Stated more accurately, your perspective of the world is different from theirs. “They”, people who see the world differently, are in the majority. It’s not up to them to change.

I’m never going to be a Brian Mulroney or a Bill Clinton, with my own personal charismatic-reality-distortion-field. But I can learn to sit up straight, smile, speak clearly, and look people in the eye when I talk to them. In fact, I like to think I’ve done a pretty good job at that, and it’s made me better and more effective in my job.

What are your blind spots? How can you meet the rest of the world half way?

When Blind-Spots Surprise Us

Katherine Spitzer first woman to run the Boston Marathon 1967

The universe is conspiring against me. Well, not really against. It’s conspiring on my behalf to take me to the next adjacent possibility. It’s tapped me on the forehead and made clear that I need to step up my game, especially about how I speak about women. Please let me explain.

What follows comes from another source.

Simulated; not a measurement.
{"formula": "Sr4Pt2Au", "space_group": "R-3m", "property": "orbital make-up of the electronic states", "method": {"name": "r²SCAN, with Löwdin's projections of the states", "program": "our DFT code", "known_error": "In our tests on 61 crystals, our DFT code and VASP agreed within 0.05 eV on a centre and 1 point on a share nine times in ten, but another choice of orbitals often changes a share by 10 to 60% of itself, and typically moves a centre by 0.1 eV, or by 0.3 for an early metal's d and 0.7 for a metal's p."}, "notes": ["Our DFT code projects the states on free atoms' orbitals, made orthogonal by Löwdin's method, and our own script averages over energy, so counts and shares are approximate.", "A shell's centre is the mean energy of the middle 80% of its filled states, over all its element's atoms, and its marks are the means around their 10% and 90% points. Its count includes its share of the bonds, so a formally empty shell has one too.", "Energies are from the Fermi level, and states are counted down to −12 eV. A shell may have gaps between its marks, so its centre is a mean and needn't be a level. Weight in a distant band can pull a mark far out, and the centre too.", "Densities of states are of both spins, and are converged to about 5%, except beside narrow peaks and in dips. Those at the Fermi level are averaged over about 0.1 eV, so beside a steep edge they take in its tail.", "The rest of the states lies in shells that aren't named, such as most elements' outer s, or in no orbital, as between the atoms. Most metals' empty p shells aren't projected on, so their neighbours' counts and shares take in part of that weight.", "The empty d shell of Sr is projected on for the shares, and not for the counts.", "The d shell of Sr is wide enough to take in part of the neighbours' states, so its weight at the Fermi level can be too high.", "These states are calculated without spin–orbit coupling, which would split Au 5d and Pt 5d."], "structure": {"cell": {"a": 5.229, "c": 25.765}, "sites": [["Sr", "6c", 0, 0, 0.1257], ["Sr", "6c", 0, 0, 0.376], ["Pt", "6c", 0, 0, 0.249], ["Au", "3a", 0, 0, 0]], "relaxed_in": "r²SCAN", "starting_structure": "a calculated one from the Alexandria database"}, "values": {"filled_shells": {"Pt 5d": {"electrons_per_atom": 9.6, "centre_eV": -2.77, "lower_mark_eV": -3.0, "upper_mark_eV": -2.5}, "Au 5d": {"electrons_per_atom": 9.9, "centre_eV": -4.84, "lower_mark_eV": -5.0, "upper_mark_eV": -4.4}}, "states_at_the_fermi_level_per_eV_per_atom": 0.61, "mean_states_per_eV_per_atom_in_ranges_from_the_fermi_level": {"−1.5 to 0 eV": 0.28, "−0.3 to 0 eV": 0.43, "0 to 0.3 eV": 0.64, "0 to 1.5 eV": 0.65}, "shares_at_the_fermi_level_percent": {"Sr 4d": 61, "Pt 5d": 7, "the rest": 32}, "states_at_the_fermi_level_per_eV_per_atom_of_its_element": {"Sr 4d": 0.65, "Pt 5d": 0.14, "Au 5d": 0.018}}, "ground_state": {"method": "r²SCAN", "program": "our DFT code", "energy_above_hull_meV_per_atom": 59, "magnetic_order": "none"}, "notes_on_the_results": {"notes": ["Within 1.5 eV of the Fermi level the density of states, per eV and atom and averaged over about 0.1 eV, is highest (0.81) at +1.30 eV. Within 1.5 eV of the Fermi level it is lowest (0.046) at the lower end of that range."]}, "run_times": {"this_property": ["Our DFT code, r²SCAN single point with density of states, 2 runs (7 atoms, 8×8×8 k-mesh, 15×15×15 k-mesh for the density of states): 20 to 26 s each on 16 vCPUs (AMD EPYC).", "Of these, the runs added for the analysis of the shells (methods run: r²SCAN) used 5.3 vCPU-minutes.", "Of these, the runs added for the analysis of the Fermi level (methods run: r²SCAN) used 6.9 vCPU-minutes.", "A calculation may also rest on runs that weren't added for it."]}}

Last week I was listening to a ManagerTools podcast on ethics, where two former West Pointers and now successful consultants were talking about the code of ethics they adopted at the academy:

“I will not lie, steal, cheat, nor tolerate those who do”.

With events in popular culture, the news, and politics, I decided to adopt a new personal honour code:

“I will not lie, steal, cheat, hate, nor tolerate those who do.”

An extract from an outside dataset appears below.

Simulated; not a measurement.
{"formula": "Au3O4", "space_group": "P2_1/c", "property": "band gap", "method": {"name": "HSE06, without phonons or spin–orbit coupling", "program": "dft", "known_error": "In our tests HSE06 left no gap in two magnets that are measured to have one of about 1 eV or more."}, "notes": ["The calculation keeps the crystal's symmetry, so it could miss a gap that needs orbitals or charges to order, or atoms to pair.", "The remaining notes are on the crystal's structure and ground state.", "Without a U, r²SCAN can turn an insulating oxide or halide with moments into a metal.", "r²SCAN can give a metal moments that are too large, or that the real one lacks, and can choose the wrong order."], "caution": "Some of these results are doubtful; see the notes after them.", "values": {"band_gap_eV": 0.0, "sizes_of_the_largest_moments_within_atomic_spheres_μB": {"Au": 0.23}}, "structure": {"cell": {"a": 3.938, "b": 9.097, "c": 5.691, "beta": 106.13}, "sites": [["Au", "2a", 0, 0, 0], ["Au", "4e", 0.283, 0.1374, 0.5524], ["O", "4e", 0.0629, 0.19, 0.8318], ["O", "4e", 0.4485, 0.0456, 0.2704]], "relaxed_in": "r²SCAN", "starting_structure": "a guess, made by putting other elements into another crystal's structure, and relaxing or resizing it with learned potentials"}, "ground_state": {"method": "r²SCAN", "program": "dft", "energy_above_hull_meV_per_atom": 50, "band_gap_eV": 0.0, "band_gap_with_spin_orbit_eV": 0.0, "magnetic_order": "ferromagnetic", "kind_of_order_is_decided_in_this_method": false}, "notes_on_the_results": {"notes": ["It isn't counted as a half-metal in HSE06: the minority spin has a gap of 1.96 eV, but the Fermi level lies at or beyond its upper edge.", "HSE06's run for the gap ends with other moments than the ground state's: the net moment per formula unit goes from 0.57 to 0.90 μB.", "The remaining notes are on the crystal's structure and ground state.", "The magnetic order is undecided, since the lowest states are too close to rank with confidence."]}, "run_times": {"this_property": ["HSE06 single point with band energies (14 atoms, 80 k-points, bands at 10 k-points, spin-polarised): 17 min on 16 vCPUs (AMD EPYC)."]}}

Then I realized this week, while working with a woman CEO of a construction company, twice I used the term “girl” to describe an adult woman. Doh! Seems I have some work to do. I don’t think I do this maliciously, or trying to control others. At least that isn’t my intent, but I realize now it will sure come across that way.

I don’t want to be just another guy talking about women in the workplace. So how do I link my purported values to my behaviour? How does what I believe translate to how I am in the world. How are my words and action perceived by and impact others?

This is the work I do with business owners every day – how do we translate how we want to impact the world into everyday actions that take the company in the right direction? What is really going on? It often comes down to doing the basics well and consistently. In my case, dropping the use of “girl” to refer to adult women. Small changes often make the biggest difference. Especially when they allow us to make bigger changes.

Then I ran across an articles about  Katherine Switzer, the first woman to run the Boston Marathon. That’s her in the picture above running the first time 45 year ago this April. One of her cadre is body-checking a race official attempting to throw her out of “his” race. Katherine ran the race herself. Nobody carried her. That’s what she wanted, I imagine: the opportunity to run, to test herself, to do her best. Just like most of us.

It’s not enough to just give somebody an opportunity, job, or place, then stand by and watch them fail. In order to be leaders, in order for management to be a force for positive change in the world, sometimes we have to get up off our asses and run interference. Call bullies on their bullying. Deliberately solicit every opinion. Not tolerate poor behaviour. Let others lead. Which is what leaders are supposed to be doing when we’re “building teams”.

So I’m going to watch my language better, do some more volunteer one-on-one mentoring, and try to figure out how deep this blind-spot of mine goes. My little circle to start with. It will be interesting to see where this goes. Researching and writing this article has only made me realize how far I might have to go.

Who’s with me? What are you going to do to “lead”? What’s your blind spot?